INSPIRE-MIF / helpdesk-validator

Community discussion forum for INSPIRE validation issues
42 stars 23 forks source link

Deployment of INSPIRE Validator behind a corporate proxy in a docker environment #311

Closed ghost closed 3 years ago

ghost commented 4 years ago

Hi,

we are using v2020.1.2 branch in our environment to check metadata requirements. The test "md sds 3.4" fails because of the following error:

grafik

It seems that resource http://inspire.ec.europa.eu/metadata-codelist/SpatialDataServiceCategory/SpatialDataServiceCategory.en.xml has been redirected to https.

The same test passes in INSPIRE Validator production instance (resources cached?).

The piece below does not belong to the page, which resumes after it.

Estimated by a model fitted to DFT

According to surrogate r²SCAN+rVV10, Pnma PdGe(111) on Fm-3m Al(110) has an interfacial work of separation of 2.48 J/m². According to surrogate r²SCAN+rVV10, Nb3B4(001) [Immm] on hafnium disilicide (010) [Cmcm] has an interfacial work of separation of 4.27 J/m². According to surrogate r²SCAN+rVV10, P-31m Ta2N(0001) on R-3m AgScO2(0001) (remark: this method failed a lab check: work of separation) has an interfacial work of separation of 2.58 J/m². According to surrogate r²SCAN+rVV10, Sn(100) on W2B(101) (CuAl2 structure) (remark: this method has passed no lab check, and failed one on pairs that react) has an interfacial work of separation of 2.92 J/m². According to surrogate r²SCAN+rVV10, platinum monogermanide (001) [Pnma] on copper(110) [Fm-3m] has an interfacial work of separation of 2.72 J/m². At the surrogate r²SCAN+rVV10 level, lithium zinc nitride (110) [F-43m] on gallium oxide (01-12) [R-3c] shows an interfacial work of separation of 2.09 J/m². At the surrogate r²SCAN+rVV10 level, R-3m Bi4Se3(0001) on P42/mnm SnO2(101) (remark: this method failed a lab check: work of separation) shows an interfacial work of separation of 0.62 J/m². At the surrogate r²SCAN+rVV10 level, Pt2Si3(10-10) [P63/mmc] on InGaP2(100) [P-4m2] [zincblende (110)] (remark: this method failed a lab check: work of separation) shows an interfacial work of separation of 1.37 J/m². According to surrogate r²SCAN+rVV10, P42/mnm CoGa3(111) on Pnma BaSi2O5(100) (remark: this method failed a lab check: work of separation) has an interfacial work of separation of 0.66 J/m². At the surrogate r²SCAN+rVV10 level, lithium(110) in contact with silica(111) (α-cristobalite structure) (remark: this method failed a lab check: a work of adhesion's change between two substrates) shows an interfacial work of separation of 1.44 J/m². At the surrogate r²SCAN+rVV10 level, SrSn(001) [Cmcm] on RbO(001) [Immm] (remark: this method failed a lab check: work of separation) shows an interfacial work of separation of 0.27 J/m². According to surrogate r²SCAN+rVV10, titanium monoboride (001) [Pnma] on Cu2HgSiTe4(103) [I-42m] (remark: this method failed a lab check: work of separation) has an interfacial work of separation of 2.42 J/m². At the surrogate r²SCAN+rVV10 level, gold(001) in contact with bismuth oxychloride (001) (matlockite type) (remark: this method failed a lab check: a work of adhesion's change between two substrates) shows an interfacial work of separation of 0.42 J/m². According to surrogate r²SCAN+rVV10, Pm-3m ThRh3(100) on Im-3m K(100) has an interfacial work of separation of 1.41 J/m². At the surrogate r²SCAN+rVV10 level, C2/m Ni3Sn4(20-1) on C2/m In2Ge2O7(110) (remark: this method failed a lab check: work of separation) shows an interfacial work of separation of 1.11 J/m². According to surrogate r²SCAN+rVV10, Ti3InN(111) [Pm-3m] on Ti2AlN(0001) [P63/mmc] has an interfacial work of separation of 4.99 J/m². At the surrogate r²SCAN+rVV10 level, titanium ditelluride (0001) [P-3m1] on MgPd(111) [Pm-3m] shows an interfacial work of separation of 1.31 J/m². At the surrogate r²SCAN+rVV10 level, Ti3InN(100) [Pm-3m] on PtSb(10-10) [P63/mmc] shows an interfacial work of separation of 2.15 J/m². At the surrogate r²SCAN+rVV10 level, Ca(001) on Ti-ended PbTiO3(100) (tetragonal perovskite structure) (remark: this method failed a lab check: a work of adhesion's change between two substrates) shows an interfacial work of separation of 2.61 J/m². At the surrogate r²SCAN+rVV10 level, Bi2Se3O10(100) [C2/c] on silicon(100) [Fd-3m] shows an interfacial work of separation of 2.46 J/m². According to surrogate r²SCAN+rVV10, Pm-3n Mo3Ga(111) on P63/mmc Tc(0001) has an interfacial work of separation of 5.07 J/m². At the surrogate r²SCAN+rVV10 level, titanium monoxide (20-1) [C2/m] on thorium tetrachloride (001) [I41/amd] (remark: this method failed a lab check: work of separation) shows an interfacial work of separation of 0.8 J/m². According to surrogate r²SCAN+rVV10, Fm-3m TiN(100) on P6/mmm LaCu2(10-11) has an interfacial work of separation of 1.58 J/m². At the surrogate r²SCAN+rVV10 level, Fm-3m Mg2Si(111) on R-3m TlSbTe2(0001) shows an interfacial work of separation of 0.54 J/m². According to surrogate r²SCAN+rVV10, zirconium dodecaboride (111) [Fm-3m] on YNi2(111) [Fd-3m] has an interfacial work of separation of 5.24 J/m². At the surrogate r²SCAN+rVV10 level, VTc(111) [Pm-3m] on YZn(110) [Pm-3m] shows an interfacial work of separation of 3.61 J/m². According to surrogate r²SCAN+rVV10, Pa-3 PdSb2(110) on I4/mmm WSi2(001) has an interfacial work of separation of 2.2 J/m². According to surrogate r²SCAN+rVV10, Pm-3m FeRh(110) on Fm-3m SrS(100) (remark: this method failed a lab check: work of separation) has an interfacial work of separation of 1.4 J/m². At the surrogate r²SCAN+rVV10 level, R-3m Bi(01-12) on P42/mnm MgF2(100) (remark: this method failed a lab check: work of separation) shows an interfacial work of separation of 0.23 J/m². According to surrogate r²SCAN+rVV10, scandium diboride (10-11) [P6/mmm] on terbium(0001) [P63/mmc] has an interfacial work of separation of 2.89 J/m². According to surrogate r²SCAN+rVV10, Fm-3m Co2MnSi(110) on Fm-3m Rb2S(110) (remark: this method failed a lab check: work of separation) has an interfacial work of separation of 0.96 J/m². At the surrogate r²SCAN+rVV10 level, terbium arsenide (100) [Fm-3m] on silver aluminate (10-10) [P63/mmc] (remark: this method failed a lab check: work of separation) shows an interfacial work of separation of 0.97 J/m².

Any advice what could be the problem here?

Thanks in advance.


UPDATE 23.11.2020

Following aspects were discussed in this issue so far:

  1. This problem occured after comparing validation results between INSPIRE Validator v2020.1 and INSPIRE Validator v2020.1.2
  2. In versions before v2020.1 INSPIRE validator was very simple concernig the infrastructure (only etf-validator web application was necessary in order to have exactly the same validation results as in INSPIRE Validator). In the version v2020.1 schema caching solution was introduced in oder to make validation faster. Schema caching solution was provided together with etf web-app in one docker container.
  3. in v2020.1.2 INSPIRE validator became kind of more "heavyweight" bei introducing one more component bundled in the existing docker container (see diagram of INSPIRE Validator architecture):
    • reverse proxy (for handling the redirect to HTTPS in INSPIRE Registry)
  4. For deployment of v2020.1.2 and also current release (v2020.3) traditional way of deployment (only etf-validator web app) leads to differences in validation results because ETF-Validator can't deal with HTTP redirects due to security reasons. Therefore the docker is optimal way to deploy INSPIRE validator.
  5. Deployment of the current version on a localhost (non-production purposes for internal validation) via Docker is relatively simple but it is not the use case for most organizations
  6. Deployment of the current version behind a corporate proxy (production purposes for external and internal validation) via Docker seems to be very tricky due to proxy configuration which is different from organization to organization which ist the most common use case in the community

UPDATE 28.06.2021

Following aspects have been documented in

HTTPs caching

  1. There is a squid chaching mechanism in place which will cache http requests. But Squid ist not able to cache https-requests. As described above all the xsd file requests are requested via https and therefore they can't be cached by squid. This leads to hanging tests by mass validation including parallel execution because IP is blacklisted from *.europa.eu.
    • This means that the validator deployt without customizing (local installation) following the deployment instructions will have this problem and won't function properly

Schema caching solution unstable

  1. Redirection system to the INSPIRE registry is unstable. This problem also occurs by validator deployments without customization.
danielnavarrogeo commented 4 years ago

Dear @DeordD

You are right this resource is now redirected to https.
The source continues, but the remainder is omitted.